Scalia’s 2008 Heller opinion cemented an individual’s right to own and use a handgun for lawful purposes like self-defense in the home. But Scalia’s opinion left unanswered the question of how the Second Amendment applies -- or doesn’t apply -- to states, which he and Easterbrook would disagree over.
In 2009, Scalia joined a 5-4 majority in reversing Easterbrook’s decision upholding a Chicago handgun ban. In a separate case last December, Scalia wanted to reverse Easterbrook’s decision, which allowed Highland Park, Illinois, to ban semi-automatic weapons, but the Supreme Court declined to hear it.
Easterbrook -- who was appointed to his current position by President Ronald Reagan in 1984 -- earned scorn from the NRA for upholding the semi-automatic weapons ban.

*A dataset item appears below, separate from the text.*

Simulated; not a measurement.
{"material": "P4/mmm MnIr(101) on P6₃mc BeO(10-10)", "family": "metals on semiconductors and insulators", "design": {"substrate": "BeO", "film": "MnIr", "fit": 1}, "method": "One abrupt interface between two stoichiometric slabs in vacuum, at 0 K, with the film strained to the substrate. Indices are on the axes of each space group's standard setting. Each crystal was relaxed beforehand in r²SCAN+rVV10 in VASP. The learned potential PET-MAD ranked its faces and endings, and with D3 chose the arrangement, and but for magnetic metals and some other magnets set the film's thinning and inner displacements and each slab's far face, which DFT holds as they are. r²SCAN+rVV10 in our DFT code (PAW, 480 eV, dipole correction) relaxed up to 6 Å on each side of the interface, and the same atoms of each slab alone, for up to three pairs of endings. The values are those of the pair with the highest work of separation less the cost of its two cuts, which is the potential's less what the bare slabs gain in DFT. Band edges are those of the unstrained bulk crystals in HSE06, plus any spin–orbit shift from r²SCAN in VASP, lined up by the atoms' potentials in each slab's middle, and followed to the interface along any field there.", "check_against_measurements": {"summary": "The barriers were compared with published measurements on 249 pairs, whatever face was measured and with a pair's two barriers related by its measured gap, and were 0.45 eV off for electrons and 0.53 for holes (root mean square), with the largest misses on wide gaps. Their differences between two substrates under one metal beat predicting none, though for electrons only narrowly without the gaps of over 5 eV, but those between two metals on one substrate didn't: they were 0.44 eV off against 0.38, though 70% of those measured at 0.2 eV or more had the right sign. The works were compared with those of 62 pairs, mostly from liquid drops on ceramics or glass and then raised by 28% (the median by which the solid metals' calculated surface energies exceed their liquids' measured surface tensions), and were 0.76 J/m² too high on average, most of all on nitrides, SiC and diamond, and their differences were worse than predicting none (1.04 against 0.54 J/m²). The dipole is unchecked. Where two metals' barriers were calculated to differ by 0.65 eV or more, the measured difference was typically a third of that, so a ranking of metals is the calculation's, and may not hold in real contacts. The 25 electron barriers that were calculated at 0.6 eV or less, with 1.5 eV or more for holes, were 0.5 eV too low on average. About a fifth of the library was added after this comparison: most of its magnets, ordered alloys and semimetals, every crystal of over 24 atoms, and those with Pr, Nd or a noble gas. Eleven electron barriers with those metals, seven of them Cr's, were then 0.77 eV off, or 0.43 without Cr on BN, which was 2.2 eV too low. Three more were stopped unfinished.", "properties": {"electron barrier": {"bar": "missed, with an error in a change of substrate of 0.63 eV, against a bar of 0.40 and 1.31 for predicting no change", "least_change_taken_as_resolved": "0.65 eV"}, "hole barrier": {"bar": "missed, with an error in a change of substrate of 0.80 eV, against a bar of 0.40 and 1.71 for predicting no change", "least_change_taken_as_resolved": "0.8 eV"}}, "failed": {"a barrier's change between two metals on one substrate": "an error of 0.44 eV, against a bar of 0.40 and 0.38 for predicting no change", "work of separation": "an error in a change of 1.04 J/m², against a bar of 0.45 and 0.54 for predicting no change"}}, "known_limit": "Against measurements of liquid metals on crystals with a gap, this method's works of separation did worse than predicting no change. They are those of ideal, clean faces, and can be many times the measured ones, above all on diamond, SiC and nitrides.", "warnings": ["r²SCAN often makes a magnetic metal's moments too large, as it may MnIr's.", "Nothing tests how far the two crystals would react in time, or whether this interface could be grown. Other faces, endings or oxygen contents can give very different values."], "substrate": {"formula": "BeO", "space_group": "P6_3mc", "lattice_lengths_A": [2.689, 2.689, 4.366], "face": "(10-10)", "cells_in_the_ending": 1, "outer_planes_before_relaxing": "BeO, BeO at 0.8 Å, BeO at 2.3 Å", "on_the_relaxed_bare_face": "each element's outermost atom lies at a depth of 0.0 Å for O and 0.2 Å for Be", "hse06_gap_eV": 9.59, "r2scan_rvv10_gap_without_spin_orbit_coupling_eV": 8.51, "spin_orbit_coupling_included": false, "bare_ionisation_energy_eV": 8.48, "bare_electron_affinity_eV": -1.12}, "film": {"formula": "MnIr", "space_group": "P4/mmm", "lattice_lengths_A": [2.728, 2.728, 3.598], "face": "(101)", "cells_in_the_ending": 1, "outer_planes_before_relaxing": "Mn₂Ir₂, Mn₂Ir₂ at 2.2 Å", "on_the_relaxed_bare_face": "each element's outermost atom lies at a depth of 0.0 Å for Mn and 0.2 Å for Ir", "note": "The lattice lengths are the unstrained crystal's, and the bare levels the strained film's.", "bare_work_function_eV": 5.06}, "fit": "1 cell of MnIr(101) on 2 of BeO(10-10), with [1-1-1] along [1-21-3], in 23.5 Å² and 80 atoms; the film is strained by −1.5% and −3.3% in the plane and +2.6% along its normal", "values": {"electron_barrier_eV": 5.34, "hole_barrier_eV": 4.26, "work_of_separation_J_per_m2": 1.98, "shortest_distance_across_A": 2.0, "interface_dipole_eV": 0.84}, "standard_errors": {}, "definitions": {"electron_barrier_eV": "The substrate's conduction edge less the Fermi level.", "hole_barrier_eV": "The Fermi level less the substrate's valence edge.", "work_of_separation_J_per_m2": "The energy to part the interface into two relaxed slabs, with the film still strained.", "shortest_distance_across_A": "The shortest distance between an atom of the substrate and one of the film.", "interface_dipole_eV": "How far joining raises the film's levels against the substrate's, from where a common vacuum level puts them."}, "search": ["the learned potential PET-MAD, with D3's dispersion, relaxed 32 placings, and has a work of separation of 2.72 J/m² for this one", "BeO ends, before relaxing and in one cell of its face, in BeO, BeO at 0.8 Å, BeO at 2.3 Å", "MnIr ends, before relaxing and in one cell of its face, in Mn₂Ir₂, Mn₂Ir₂ at 2.2 Å", "MnIr's (101) is (111) on the fcc-like axes that are often used for it", "the potential has no spin, and was given V in place of Mn", "in the search, magnetic MnIr kept its bulk's structure throughout"], "other_endings": [], "bonding": "shortest distance across 2.00 Å (Mn–O, the film's atom first); contacts within 1.17 times their covalent radii and 0.7 Å of both atoms' shortest: Mn–O 8.5 per nm² at 2.00 Å, Mn–Be 8.5 per nm² at 2.65 Å, Ir–Be 17.0 per nm² at 2.70 Å", "magnetism": ["bulk MnIr is antiferromagnetic, with 3.4 µB on Mn, which came lowest from 6 collinear starts in VASP's r²SCAN before it was relaxed, by 252 meV for each magnetic atom; longer and non-collinear orders weren't tried, and the real crystal's may differ", "in our DFT code's spheres, which differ from VASP's, its magnetic atoms nearest the interface have 3.1 µB on Mn, against 3.7 µB on Mn at the bare face; inside the slab they have 3.2 µB on Mn", "MnIr's cells are counted as magnetic ones, and its slab's moments needn't cancel", "with spins started as in the bulk, the joined cell has 0.0 µB, and its parts 0.0"], "moments_of_the_structures_atoms_bohr_magnetons": [-0.0, -0.0, 0.0, -0.0, 0.0, 0.0, 0.0, -0.0, 0.0, -0.0, 0.0, -0.0, 0.0, -0.0, 0.0, -0.0, 0.0, -0.0, 0.0, 0.0, 0.0, 0.0, 0.0, 0.0, -0.0, -0.0, 0.0, 0.01, -0.0, -0.0, -0.0, -0.0, 0.0, -0.0, 0.0, -0.0, 0.0, -0.0, 0.0, -0.0, 0.0, -0.0, 0.0, -0.0, 0.0, -0.0, -0.0, -0.0, -0.0, -0.0, 0.0, -0.0, -0.0, 0.0, -0.0, -0.01, 3.69, 0.0, -3.69, -0.0, 3.36, -0.0, -3.36, 0.0, 3.25, 0.0, -3.25, 0.0, 3.25, -0.0, -3.25, 0.0, 3.2, -0.0, -3.2, 0.0, 3.07, -0.0, -3.07, -0.0], "structure": {"cell_A": [[2.689, 4.366, 0.0], [-2.689, 4.366, 0.0], [0.0, 0.0, 40.96]], "symbols": "Be O Be O Be O Be O Be O Be O Be O Be O Be O Be O Be O Be O Be O Be O Be O Be O Be O Be O Be O Be O Be O Be O Be O Be O Be O Be O Be O Be O Mn Ir Mn Ir Mn Ir Mn Ir Mn Ir Mn Ir Mn Ir Mn Ir Mn Ir Mn Ir Mn Ir Mn Ir", "substrate_atoms": 56, "positions_from_the_learned_potential_A": [[-0.0, 8.59, 6.77], [-0.0, 7.11, 6.54], [1.34, 2.2, 7.18], [-1.35, 4.9, 7.24], [1.34, 4.35, 8.87], [1.34, 2.72, 8.83], [-0.0, 6.56, 9.59], [-0.0, 4.9, 9.59], [-0.0, 8.73, 11.15], [-0.0, 7.08, 11.15], [-1.34, 6.55, 11.92], [-1.34, 4.9, 11.92], [1.34, 4.37, 13.48], [1.34, 2.72, 13.48], [-0.0, 6.55, 14.25], [-0.0, 4.9, 14.25], [-0.0, 8.73, 15.8], [-0.0, 7.08, 15.8], [-1.34, 6.55, 16.58], [-1.34, 4.9, 16.58], [1.34, 4.37, 18.12], [1.34, 2.72, 18.14], [0.0, 2.17, 18.87], [0.0, 0.54, 18.91], [0.0, 0.0, 20.46], [0.0, 7.1, 20.45], [-1.34, 6.52, 21.16], [-1.34, 4.92, 21.2], [-0.0, 4.23, 6.77], [-0.0, 2.74, 6.54], [-1.35, 2.2, 7.18], [1.34, 4.9, 7.24], [-1.34, 4.35, 8.87], [-1.35, 2.72, 8.83], [-0.0, 2.19, 9.59], [-0.0, 0.54, 9.59], [-0.0, 4.37, 11.15], [-0.0, 2.72, 11.15], [1.34, 6.55, 11.92], [1.34, 4.9, 11.92], [-1.34, 4.37, 13.48], [-1.34, 2.72, 13.48], [-0.0, 2.18, 14.25], [-0.0, 0.53, 14.25], [-0.0, 4.37, 15.8], [-0.0, 2.72, 15.8], [1.34, 6.55, 16.58], [1.34, 4.9, 16.58], [-1.34, 4.37, 18.12], [-1.34, 2.72, 18.14], [0.0, 6.54, 18.87], [0.0, 4.9, 18.91], [0.0, 4.37, 20.46], [0.0, 2.73, 20.45], [1.35, 6.52, 21.16], [1.34, 4.92, 21.2], [1.34, 4.15, 34.42], [-0.0, 6.33, 34.42], [-1.35, 4.15, 34.42], [-0.0, 1.97, 34.42], [-1.35, 2.56, 32.19], [-0.0, 0.37, 32.19], [1.34, 2.56, 32.19], [-0.0, 4.74, 32.19], [-1.35, 5.33, 29.96], [-0.0, 3.15, 29.96], [1.34, 5.33, 29.96], [-0.0, 7.51, 29.96], [1.34, 3.74, 27.72], [-0.0, 5.92, 27.72], [-1.35, 3.74, 27.72], [-0.0, 1.55, 27.72], [1.34, 6.51, 25.49], [-0.0, 8.69, 25.49], [-1.35, 6.51, 25.49], [-0.0, 4.33, 25.49], [-1.35, 4.91, 23.26], [-0.0, 2.73, 23.26], [1.34, 4.91, 23.26], [-0.0, 7.1, 23.26]], "relaxed_positions_A": [[-0.0, 8.59, 6.77], [-0.0, 7.11, 6.54], [1.34, 2.2, 7.18], [-1.35, 4.9, 7.24], [1.34, 4.35, 8.87], [1.34, 2.72, 8.83], [-0.0, 6.56, 9.59], [0.0, 4.9, 9.59], [0.0, 8.73, 11.15], [0.0, 7.08, 11.15], [-1.34, 6.55, 11.92], [-1.34, 4.9, 11.92], [1.34, 4.37, 13.48], [1.34, 2.72, 13.48], [0.0, 6.55, 14.25], [0.0, 4.9, 14.25], [0.0, 8.73, 15.8], [0.0, 7.08, 15.8], [-1.34, 6.55, 16.58], [-1.34, 4.9, 16.58], [1.34, 4.36, 18.13], [1.34, 2.71, 18.13], [-0.0, 2.17, 18.9], [-0.0, 0.53, 18.9], [-0.0, -0.01, 20.46], [-0.0, 7.09, 20.46], [-1.34, 6.53, 21.22], [-1.34, 4.92, 21.17], [-0.0, 4.23, 6.77], [-0.0, 2.74, 6.54], [-1.35, 2.2, 7.18], [1.34, 4.9, 7.24], [-1.34, 4.35, 8.87], [-1.35, 2.72, 8.83], [-0.0, 2.19, 9.59], [0.0, 0.54, 9.59], [0.0, 4.37, 11.15], [0.0, 2.72, 11.15], [1.34, 6.55, 11.92], [1.34, 4.9, 11.92], [-1.34, 4.37, 13.48], [-1.34, 2.72, 13.48], [0.0, 2.18, 14.25], [0.0, 0.53, 14.25], [0.0, 4.37, 15.8], [0.0, 2.72, 15.8], [1.34, 6.55, 16.58], [1.34, 4.9, 16.58], [-1.35, 4.36, 18.13], [-1.35, 2.71, 18.13], [-0.0, 6.54, 18.9], [-0.0, 4.9, 18.9], [-0.0, 4.36, 20.46], [-0.0, 2.72, 20.46], [1.34, 6.53, 21.22], [1.34, 4.92, 21.17], [1.34, 4.26, 34.41], [-0.0, 6.44, 34.41], [-1.34, 4.26, 34.41], [-0.0, 2.08, 34.41], [-1.34, 2.66, 32.18], [-0.0, 0.48, 32.18], [1.34, 2.66, 32.18], [-0.0, 4.85, 32.18], [-1.34, 5.44, 29.95], [-0.0, 3.25, 29.95], [1.34, 5.44, 29.95], [-0.0, 7.62, 29.95], [1.34, 3.83, 27.73], [-0.0, 6.0, 27.79], [-1.34, 3.83, 27.73], [-0.0, 1.63, 27.79], [1.34, 6.61, 25.66], [-0.0, 8.82, 25.48], [-1.34, 6.61, 25.66], [-0.0, 4.45, 25.48], [-1.34, 4.73, 23.16], [-0.0, 2.57, 23.52], [1.34, 4.73, 23.16], [-0.0, 6.93, 23.52]], "largest_force_eV_per_A": 0.054}, "run_times": ["structure search with the learned potential PET-MAD and D3 (80 atoms): 283 s on 16 vCPUs (AMD EPYC).", "r²SCAN+rVV10 potentials and edges of a bulk crystal in our DFT code (4 atoms): 3 s on 16 vCPUs (AMD EPYC).", "HSE06 band edges of a bulk crystal in our DFT code (4 atoms): 4 s on 16 vCPUs (AMD EPYC).", "r²SCAN+rVV10 relaxation of a slab in our DFT code, 3 runs (24 to 80 atoms): 41 to 519 s each on 16 vCPUs (AMD EPYC).", "r²SCAN+rVV10 single point of a slab in our DFT code, 3 runs (24 to 80 atoms): 42 to 391 s each on 16 vCPUs (Intel Xeon)."]}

“Judge Easterbrook’s approach conflicts with precedent of this court, ultimately culminating in a test that would unravel the Bill of Rights by justifying infringements that make the public feel safer,” the NRA argued in 2015 a memorandum urging the Supreme Court to overturn Easterbrook, saying his ruling “would effectively permit legislators to trample the constitutional rights of the minority at the whims of the majority.”
Despite disagreement over one of the Constitution’s most politically-charged provisions, Scalia cited Easterbrook as his kindred legal spirit, a feeling which appears to have been mutual.
“This book is a great event in American legal culture,” Easterbrook wrote in his foreword to Scalia’s "Reading Law." “Every lawyer--and every citizen concerned about how the judiciary can rise above politics and produce a government of laws, and not of men--should find this book invaluable.”